§ Task objective:
In the benchmark notes below, what transfer rate does read_bench reach on the Netra?

From the gnome-panel dials, the erlang isn't IO bound in total on this machine - for the first few seconds it is running at max IO and 90% CPU, then for the remainder 99% CPU and does zero IO, so it's reading it all into memory then spawning processes to scan it. I'll leave it running overnight on the 10 million line file to how it fares when it can't fit the file into memory, though I doubt that has much of a bearing on what would happen on the T2 box, as that has plenty of RAM.

[Update: It took 52 minutes 26, and was doing disk IO throughout, but that could well have been paging rather than the IO it has to. Nothing to conclude, other than that it doesn't scale linearly - 10 times bigger file takes 34 times longer.]

fortinbras:$ cat datasets/thousand-o10k.ap > /dev/null
fortinbras:$time bin/tbray6 datasets/hundred-o10k.ap
matches: 110000
real 0m8.622s
user 0m0.284s
sys 0m0.248s

fortinbras:$ cat datasets/thousand-o10k.ap > /dev/null
fortinbras:$ time ~/projects/quad-store/bin/read_bench datasets/hundred-o10k.ap > /dev/null
real 0m8.754s
user 0m0.000s
sys 0m0.180s
So the 64 bit-wide matcher on the AMD64 laptop is very IO bound; the difference between the total time of just doing the IO and scannning the lines is negligible.

At 2200 MHz, it's scanning 201 MB data in 0.284s, which is 2200*0.284/201 = 3 cycles per byte processed.

Sun's Thumper gives 2GB/s transfer into memory; the T2 runs at 1.4 GHz and assuming the same IO rate, we have 0.7 clock cycles per byte delivered to play with. 64 hardware threads would give about 44.

Running read_bench on one of the 'ancient creaking' Netras, gives:
tercel-2:$ time bin/read_bench datasets/thousand-o10k.ap 
real 1m15.449s
user 0m0.362s
sys 0m27.998s
That's IO bound, 2,095 MB/75.5s = 27 MB/s. The laptop gets a similar transfer rate figure on the same test.

The T2 is 200 times the CPU, and the Thumper 80 times the disk transfer rate; I'll assume that the T2 system's IO is comparable to the Thumper.

tercel-2:$ time bin/read_bench datasets/hundred-o10k.ap 
real 0m6.159s
user 0m0.058s
sys 0m2.834s

tercel-2:$ time bin/tbray6 datasets/hundred-o10k.ap 
matches: 110000
real 0m7.617s
user 0m4.054s
sys 0m2.504s
At 440 MHz, it's scanning 201 MB in 4s, which is 440*4/201 = 8 cycles per byte processed; it's IO dominated but not IO bound. Optimising the matching code would at best give a 20% improvement.

§ The data:

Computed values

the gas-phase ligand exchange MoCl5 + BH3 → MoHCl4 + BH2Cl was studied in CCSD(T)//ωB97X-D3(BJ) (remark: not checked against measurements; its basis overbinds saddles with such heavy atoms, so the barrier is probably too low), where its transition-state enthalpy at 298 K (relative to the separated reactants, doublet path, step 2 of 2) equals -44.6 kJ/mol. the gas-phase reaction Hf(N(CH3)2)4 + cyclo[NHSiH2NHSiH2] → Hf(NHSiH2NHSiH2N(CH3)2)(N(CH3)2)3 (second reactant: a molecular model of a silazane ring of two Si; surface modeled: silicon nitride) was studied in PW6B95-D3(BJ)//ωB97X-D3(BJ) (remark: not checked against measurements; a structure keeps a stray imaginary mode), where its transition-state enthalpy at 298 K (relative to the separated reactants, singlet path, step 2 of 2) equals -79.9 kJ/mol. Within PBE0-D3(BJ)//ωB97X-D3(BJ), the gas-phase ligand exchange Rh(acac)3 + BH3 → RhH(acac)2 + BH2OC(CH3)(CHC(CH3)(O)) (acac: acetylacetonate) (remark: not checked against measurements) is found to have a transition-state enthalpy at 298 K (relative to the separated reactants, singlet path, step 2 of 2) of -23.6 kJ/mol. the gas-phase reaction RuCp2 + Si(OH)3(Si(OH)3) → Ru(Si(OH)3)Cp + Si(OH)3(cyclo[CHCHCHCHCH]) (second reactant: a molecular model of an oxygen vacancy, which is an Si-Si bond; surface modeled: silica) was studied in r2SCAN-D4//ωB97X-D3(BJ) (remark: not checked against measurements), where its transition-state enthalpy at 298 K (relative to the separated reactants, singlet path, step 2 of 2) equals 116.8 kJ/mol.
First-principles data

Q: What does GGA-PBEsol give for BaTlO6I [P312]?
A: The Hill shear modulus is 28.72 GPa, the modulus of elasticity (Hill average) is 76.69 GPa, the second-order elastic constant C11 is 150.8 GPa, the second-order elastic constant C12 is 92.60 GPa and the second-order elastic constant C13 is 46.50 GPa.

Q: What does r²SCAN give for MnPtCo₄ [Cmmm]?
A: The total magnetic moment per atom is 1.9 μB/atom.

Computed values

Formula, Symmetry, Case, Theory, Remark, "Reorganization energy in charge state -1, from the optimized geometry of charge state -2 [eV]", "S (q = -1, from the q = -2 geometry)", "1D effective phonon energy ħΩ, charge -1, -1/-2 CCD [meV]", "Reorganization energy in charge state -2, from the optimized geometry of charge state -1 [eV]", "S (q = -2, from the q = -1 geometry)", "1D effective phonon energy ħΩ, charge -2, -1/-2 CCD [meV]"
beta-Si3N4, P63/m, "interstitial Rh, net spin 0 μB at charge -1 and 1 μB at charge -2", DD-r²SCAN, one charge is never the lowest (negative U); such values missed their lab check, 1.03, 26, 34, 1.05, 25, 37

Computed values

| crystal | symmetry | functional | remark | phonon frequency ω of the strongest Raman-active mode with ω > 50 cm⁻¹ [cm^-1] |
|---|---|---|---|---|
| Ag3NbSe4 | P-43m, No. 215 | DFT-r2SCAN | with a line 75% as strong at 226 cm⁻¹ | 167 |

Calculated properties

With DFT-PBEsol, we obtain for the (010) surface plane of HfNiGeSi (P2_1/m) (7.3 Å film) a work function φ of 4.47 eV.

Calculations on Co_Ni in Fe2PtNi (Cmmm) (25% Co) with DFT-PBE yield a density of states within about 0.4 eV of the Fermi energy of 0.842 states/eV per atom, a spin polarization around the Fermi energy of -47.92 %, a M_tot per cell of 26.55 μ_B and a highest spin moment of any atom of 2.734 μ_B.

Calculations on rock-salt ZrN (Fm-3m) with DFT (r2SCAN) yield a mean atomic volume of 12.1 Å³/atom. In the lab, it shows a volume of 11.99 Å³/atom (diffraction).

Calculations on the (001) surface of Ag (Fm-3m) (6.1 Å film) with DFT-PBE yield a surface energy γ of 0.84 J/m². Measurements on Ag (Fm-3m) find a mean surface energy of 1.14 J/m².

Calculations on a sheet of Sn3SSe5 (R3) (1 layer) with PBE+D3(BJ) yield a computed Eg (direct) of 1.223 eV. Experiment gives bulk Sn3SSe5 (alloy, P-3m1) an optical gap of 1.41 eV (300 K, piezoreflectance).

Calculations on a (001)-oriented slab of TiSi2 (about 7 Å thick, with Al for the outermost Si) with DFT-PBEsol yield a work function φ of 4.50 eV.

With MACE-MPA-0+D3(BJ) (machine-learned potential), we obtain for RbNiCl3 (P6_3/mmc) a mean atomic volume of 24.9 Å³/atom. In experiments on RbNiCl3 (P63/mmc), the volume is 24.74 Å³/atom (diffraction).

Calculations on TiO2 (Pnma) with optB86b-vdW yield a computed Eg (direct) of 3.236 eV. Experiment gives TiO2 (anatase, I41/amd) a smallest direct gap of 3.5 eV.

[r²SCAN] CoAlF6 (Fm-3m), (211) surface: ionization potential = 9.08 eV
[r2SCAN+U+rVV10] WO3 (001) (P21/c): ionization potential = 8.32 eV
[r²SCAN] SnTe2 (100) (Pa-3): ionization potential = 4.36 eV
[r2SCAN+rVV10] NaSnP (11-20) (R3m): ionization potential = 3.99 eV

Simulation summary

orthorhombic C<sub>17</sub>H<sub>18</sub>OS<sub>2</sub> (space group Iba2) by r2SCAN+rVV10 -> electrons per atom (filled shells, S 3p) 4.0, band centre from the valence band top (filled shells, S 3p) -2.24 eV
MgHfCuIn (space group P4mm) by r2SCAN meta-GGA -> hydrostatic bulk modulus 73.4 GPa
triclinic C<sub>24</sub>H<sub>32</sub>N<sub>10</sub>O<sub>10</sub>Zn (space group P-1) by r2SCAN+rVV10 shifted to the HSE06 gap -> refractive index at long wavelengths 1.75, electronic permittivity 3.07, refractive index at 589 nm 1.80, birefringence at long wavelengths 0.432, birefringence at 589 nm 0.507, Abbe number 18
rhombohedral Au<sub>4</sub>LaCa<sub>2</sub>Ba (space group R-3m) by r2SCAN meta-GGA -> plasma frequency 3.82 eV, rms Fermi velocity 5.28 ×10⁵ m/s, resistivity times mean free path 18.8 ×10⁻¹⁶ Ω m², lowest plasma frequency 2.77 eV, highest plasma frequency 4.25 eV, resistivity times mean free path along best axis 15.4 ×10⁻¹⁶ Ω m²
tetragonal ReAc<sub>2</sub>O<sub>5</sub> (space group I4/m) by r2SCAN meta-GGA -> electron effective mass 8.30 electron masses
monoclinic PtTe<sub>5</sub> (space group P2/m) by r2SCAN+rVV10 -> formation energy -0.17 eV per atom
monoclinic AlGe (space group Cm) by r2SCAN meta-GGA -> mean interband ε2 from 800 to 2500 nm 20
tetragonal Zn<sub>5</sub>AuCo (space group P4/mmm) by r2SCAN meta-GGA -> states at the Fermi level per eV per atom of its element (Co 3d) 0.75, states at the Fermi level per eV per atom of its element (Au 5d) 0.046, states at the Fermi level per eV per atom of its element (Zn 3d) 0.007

§ Result of the task:
27 MB/s